Capture the results of N backtracks

This is a simple question (I think) but I can’t find a good solution:

I want a predicate that captures the result of the first N backtracks of a goal or a closure (as opposed to all the backtracks as done by setof/3 and bagof/3):

capture(N, Template, Goal, Bag) :- …

for example, capturing 3 backtracks of length/2 called as length(L,LL) into a Bag using template [ L,LL ] would give [ [[],0], [[_7180],1], [[_10020, _11052],2] ]
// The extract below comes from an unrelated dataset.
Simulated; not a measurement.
{"formula": "AlCrAsO6", "space_group": "P-31c", "property": "relaxed structure and formation energy", "method": {"name": "r²SCAN+U (U = 1 eV on Cr)", "program": "dft", "known_error": "On oxides and halides with a U in our tests, it missed measured formation enthalpies by 0.03 eV per atom and volumes by 1% on average. Its competing phases and elements may have used one too. Put on one zero, their energies agreed within 0.13 meV per atom in nine of ten, but about one magnetic run in fifty ended in another state."}, "notes": ["A learned potential took the relaxation's first steps, and DFT finished it. No distortion of lower symmetry was looked for, except any that an order of spins or orbitals brings, so the crystal may be unstable against one.", "The hull is built from a list of measured and predicted phases of these elements, in the same method. Most of those were relaxed by a learned potential and then loosely by DFT, which in a few left the potential's cell as it was.", "The energies of the metals with a U, and of O₂, F₂ and Cl₂, each have a shift that is fitted to measured formation enthalpies.", "The states at the Fermi level are averaged over about 0.1 eV.", "The formation energy is relative to fcc Al, Cr's fitted energy, black As (not its usual form) and O₂'s fitted energy.", "Our list of phases has no other structure of this formula, so none was compared.", "r²SCAN+U can choose the wrong magnetic order, or give one to a crystal that really has none."], "caution": "Some of these results are doubtful; see the notes after them.", "structure": {"cell": {"a": 4.753, "c": 8.381}, "sites": [["Al", "2c", "1/3", "2/3", 0.25], ["Cr", "2b", 0, 0, 0], ["As", "2d", "2/3", "1/3", 0.25], ["O", "12i", 0.0081, 0.3466, 0.6314]], "relaxed_in": "r²SCAN+U (U = 1 eV on Cr)", "before_relaxation": {"source": "a calculated one from the Alexandria database", "space_group": "P-31c", "cell": {"a": 4.844, "c": 8.521}, "sites": [["Al", "2c", "1/3", "2/3", 0.25], ["Cr", "2b", 0, 0, 0], ["As", "2d", "2/3", "1/3", 0.25], ["O", "12i", 0.0064, 0.3489, 0.6321]]}}, "values": {"formation_energy_eV_per_atom": -2.11, "energy_above_hull_meV_per_atom": 98, "band_gap_eV": 0.0, "states_at_fermi_level_per_eV_per_atom": 0.22, "unenhanced_sommerfeld_coefficient_mJ_per_K2_per_mol_of_atoms": 0.52, "density_g_per_cm3": 5.06, "volume_Å3_per_atom": 9.11, "magnetic_order": "ferromagnetic", "kind_of_order_is_decided_in_this_method": true, "net_moment_μB_per_formula_unit": 2.0, "dimensions_of_bonding": 3, "is_polar": false, "nearest_neighbours_Å": {"As–O": 1.83, "Al–O": 1.88, "Cr–O": 1.97}, "neighbours": {"Al": "6 O at 1.88 Å [AlO₆ octahedron, angles 83 to 95°]", "Cr": "6 O at 1.97 Å [CrO₆ octahedron]", "As": "6 O at 1.83 Å [AsO₆ octahedron, angles 86 to 93°]", "O": "1 As at 1.83 Å, 1 Al at 1.88 Å and 1 Cr at 1.97 Å"}, "shortest_distances_of_other_pairs_Å": {"Al–Cr": 3.45}, "lowest_mixture_of_other_formulas": [{"formula": "AlAsO4", "space_group": "P3_121", "share_of_atoms": 0.667, "formation_energy_eV_per_atom": -2.274, "structure_is_from": "the Materials Project"}, {"formula": "CrO2", "space_group": "P4_2/mnm", "share_of_atoms": 0.333, "formation_energy_eV_per_atom": -2.077, "structure_is_from": "the Materials Project"}], "energy_above_that_mixture_meV_per_atom": 98}, "notes_on_the_results": {"notes": ["Through its 6 O, Al shares edges with 3 As, and corners with 6 Cr. Through its 6 O, Cr shares corners with 6 Al and 6 As. Through its 6 O, As shares edges with 3 Al, and corners with 6 Cr.", "The Cr ions lie on a symmetry axis and, by a rough count from the net moment, may have their d level partly filled, and no run started from a Jahn–Teller distortion that alternates from ion to ion. So r²SCAN+U could have missed a gap that needs such a distortion, or an order of the orbitals or charges.", "Occupations of the d shells' natural orbitals, out of 1 for each spin, with U = 1 eV on Cr: Cr, majority 0.95 × 2, 0.77, 0.33 × 2 and minority 0.26 × 2, 0.12, 0.09 × 2.", "The electrons with a U may settle in several states, and this is the lowest that a search found in this cell.", "It has no gap, as the valence and conduction bands overlap, by at least 0.37 eV.", "The crystal comes out as a metal with its U, which suits insulators: a U favours moments, and an order of charges or orbitals that would open a gap can be missed."]}, "run_times": {"relaxation_and_ground_state": ["The learned potential PET-OMat, first guess at the structure, which DFT may not use (18 atoms): 10 s on 4 vCPUs (AMD EPYC).", "r²SCAN+U single point, 15 runs (18 atoms): from 10 s (196 k-points, light settings) to 25 s (75 k-points, spin-polarised) on 4 vCPUs (AMD EPYC), summing to 4.0 min.", "r²SCAN+U single point, 11 runs (spin-polarised): from 8 s (18 atoms, 196 k-points, light settings) to 5.0 min (72 atoms, 192 k-points) on 16 vCPUs (AMD EPYC), summing to 10 min.", "r²SCAN+U search for the lowest filling of the orbitals, 2 runs (18 atoms, 18 k-points, spin-polarised, light settings): 8 to 9 s each on 4 vCPUs (AMD EPYC).", "r²SCAN+U relaxation, 4 runs (spin-polarised): from 19 s (18 atoms, 320 k-points, 5 steps) to 2.2 min (72 atoms, 64 k-points, 5 steps) on 16 vCPUs (AMD EPYC), summing to 4.4 min.", "r²SCAN+U single point with band energies, 5 runs (18 atoms, 768 k-points, spin-polarised): from 20 s (bands at 38 k-points) to 50 s (bands at 474 k-points) on 16 vCPUs (AMD EPYC), summing to 2.4 min.", "Together these used 4.8 vCPU-hours."]}}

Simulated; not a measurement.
{"formula": "Mg2ZnCrN4", "space_group": "I-42m", "property": "Seebeck coefficient against doping and temperature", "of": {"carriers": "electrons"}, "method": {"name": "Boltzmann equation at a constant relaxation time, on r²SCAN's bands with spin–orbit coupling", "program": "The DFT code and BoltzTraP2 26.3.1", "known_error": "In our only tests with gaps over 1 eV in r²SCAN, on three oxides and TiCoSb, whose gaps reach 2.2 eV, it fell short of all 14 measured coefficients, typically by a third."}, "notes": ["BoltzTraP2 interpolated the bands from 202 k-points that symmetry leaves distinct, and misses further points near the edges by about 1 meV.", "Each mass is that of one parabolic band with as many electrons and the same conductivity or Seebeck coefficient. Those are of the electrons alone, and count the undoped crystal's own among them.", "While one sign of carrier conducts, the coefficient depends on how the relaxation time changes with energy, and not on its length. The second set of values has scattering in proportion to the density of states, which in doped crystals missed measurements by more, nearly always falling short, and sometimes had the wrong sign.", "The highest power factor is sought among the dopings of 10¹⁷ to 10²¹ per cm³ that give the coefficient the carriers' own sign, and leave the Fermi level within 0.5 eV of the gap.", "Doping only moves the Fermi level in the static crystal's bands, which is crude at 10²¹ per cm³. Phonon drag and polarons are left out, and whether the crystal can be so doped or so heated isn't calculated."], "caution": "Some of these results are doubtful; see the notes after them.", "structure": {"cell": {"a": 4.562, "c": 9.011}, "sites": [["Mg", "4d", 0, 0.5, 0.25], ["Zn", "2a", 0, 0, 0], ["Cr", "2b", 0, 0, 0.5], ["N", "8i", 0.221, 0.221, 0.3895]], "relaxed_in": "r²SCAN", "starting_structure": "a calculated one from the Alexandria database"}, "values": {"net_doping_per_cm3": [1e+18, 1e+19, 1e+20, 1e+21], "seebeck_coefficient_microvolt_per_K": {"300 K": [-515, -319, -143, -46], "600 K": [-617, -419, -230, -84], "900 K": [-468, -473, -283, -113]}, "seebeck_coefficient_with_scattering_by_density_of_states_microvolt_per_K": {"300 K": [-456, -262, -94, -31], "600 K": [-550, -353, -167, -55], "900 K": [-562, -411, -221, -77]}, "seebeck_coefficient_by_axis_microvolt_per_K": {"a": {"300 K": [-516, -320, -144, -48], "600 K": [-619, -422, -233, -86], "900 K": [-472, -476, -286, -115]}, "c": {"300 K": [-501, -305, -125, 11], "600 K": [-575, -377, -183, -6], "900 K": [-393, -411, -218, -32]}}, "conductivity_over_relaxation_time_1e18_per_ohm_m_s": {"300 K": [0.03, 0.3, 2.9, 23], "600 K": [0.028, 0.27, 2.7, 22], "900 K": [0.037, 0.25, 2.5, 22]}, "conductivity_over_relaxation_time_by_axis_1e18_per_ohm_m_s": {"a": {"300 K": [0.042, 0.42, 4.1, 34], "600 K": [0.039, 0.39, 3.8, 33], "900 K": [0.054, 0.36, 3.5, 32]}, "c": {"300 K": [0.0065, 0.064, 0.57, 1.8], "600 K": [0.0048, 0.047, 0.43, 1.6], "900 K": [0.0052, 0.034, 0.31, 1.4]}}, "undoped_seebeck_coefficient_microvolt_per_K": {"600 K": -216, "900 K": -155}, "undoped_seebeck_coefficient_with_scattering_by_density_of_states_microvolt_per_K": {"600 K": -818, "900 K": -552}, "undoped_seebeck_coefficient_by_axis_microvolt_per_K": {"a": {"600 K": -219, "900 K": -159}, "c": {"600 K": -166, "900 K": -75}}, "undoped_conductivity_over_relaxation_time_1e18_per_ohm_m_s": {"600 K": 0.00047, "900 K": 0.025}, "undoped_conductivity_over_relaxation_time_by_axis_1e18_per_ohm_m_s": {"a": {"600 K": 0.00066, "900 K": 0.036}, "c": {"600 K": 8.4e-05, "900 K": 0.0036}}, "undoped_carriers_of_each_sign_per_cm3": {"600 K": 1.1e+16, "900 K": 6.5e+17}, "fermi_level_above_the_conduction_band_bottom_eV": {"300 K": [-0.09, -0.03, 0.05, 0.24], "600 K": [-0.24, -0.12, 0.01, 0.23], "900 K": [-0.39, -0.23, -0.05, 0.22]}, "conductivity_mass_in_electron_masses": {"300 K": [0.93, 0.93, 0.97, 1.2], "600 K": [1.0, 1.0, 1.1, 1.3], "900 K": [1.1, 1.1, 1.1, 1.3]}, "seebeck_mass_in_electron_masses": {"300 K": [1.2, 1.2, 1.2, 1.6], "600 K": [1.3, 1.3, 1.3, 1.5], "900 K": [1.4, 1.4, 1.4, 1.4]}, "highest_power_factor_over_relaxation_time_1e10_W_per_m_K2_s": {"300 K": 6.0, "600 K": 18, "900 K": 30}, "doping_at_that_power_factor_per_cm3": {"300 K": 1e+20, "600 K": 4e+20, "900 K": 6e+20}, "seebeck_coefficient_at_that_power_factor_microvolt_per_K": {"300 K": -122, "600 K": -130, "900 K": -152}, "gap_of_these_bands_eV": 1.06}, "ground_state": {"method": "r²SCAN", "program": "dft", "energy_above_hull_meV_per_atom": 37, "magnetic_order": "none"}, "notes_on_the_results": {"notes": ["The undoped crystal's own electrons and holes change the coefficient by 10 μV/K or more up to 10¹⁸ per cm³ at 900 K, and the second set's often at heavier doping and lower temperature too. Those values hang on the gap, and on giving electrons and holes the same relaxation time. r²SCAN usually makes a gap too narrow. HSE06 gives these bands a gap of 1.91 eV.", "The bands have a gap of 1.06 eV, against a gap of 1.07 eV without spin–orbit coupling.", "Within 0.3 eV of their bottom, the conduction bands have minima at the zone-boundary point k = (0, 0, 1) (one valley). Here k is in the reciprocal axes of the conventional cell. Valleys with a barrier of under 15 meV between them count as one.", "The undoped values hang on the gap, and the coefficient above all on the assumption that electrons and holes have the same relaxation time. At 600 K they hold only for a perfect crystal, since a real one's defects can outnumber so few carriers. At 600 K the coefficient can be tens of μV/K off, since the sums count no state over 18 kT from the Fermi level. At 300 K the gap is too wide for the sums to give them.", "The values without an axis are for grains of all orientations side by side. It can conduct under 5% as well along c as it does at best, so the coefficient there is of little use, and a few carriers of the other sign can set it.", "The remaining notes are on the crystal's structure and ground state.", "At its size, the gap in r²SCAN is typically 20 to 40% too narrow, by our tests, and can be under half the real one."]}, "run_times": {"this_property": ["r²SCAN+SOC single point with band energies, 2 runs (8 atoms, 5×5×5 k-mesh): 16 s (bands at 48 k-points) and 19 s (bands at 178 k-points) on 16 vCPUs (Intel Xeon).", "r²SCAN+SOC single point with band energies (8 atoms, 5×5×5 k-mesh, bands at 16 k-points): 19 s on 4 vCPUs (Intel Xeon).", "BoltzTraP2, band interpolation and Boltzmann transport (8 atoms, 12 bands, 202 irreducible k-points): 14 s on 4 vCPUs (AMD EPYC).", "BoltzTraP2, band interpolation and search for valleys (8 atoms, 12 bands, 202 irreducible k-points): 5 s on 4 vCPUs (AMD EPYC).", "Together these used 12 vCPU-minutes."]}}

(… and there seem to be “Cookbook” books for all sorts of Languages, demonstrating standard tricks, but there isn’t for Prolog. Or is there?)

See:
Pure and correct Prolog - what is it? (Creating Prolog Cookbook)

Barry’s Prolog
Reference Manual & User Guide - While not a Cookbook, it does have many practical examples.

Maybe you need limit/2 in library(solution_sequences)?

findall(L-N, limit(3, length(L, N)), R)

You could use call_nth/2 as well as limit/2, but the syntax is rather unwield

?- findall([L,LL],(call_nth(length(L,LL),N),(N>3->!,fail;true)),R).
R = [[[], 0], [[_12141708], 1], [[_12141678, _12141684], 2]].

Nice solutions. I was about to think about starting a Prolog engine to get at this.

A remark has been added to the SWI-Prolog manual page of between/3, which is, a bit awkwardly, classed under “special purpose integer arithmetic”, although (at least for me) the poodle’s kernel of it is really “control predicate”.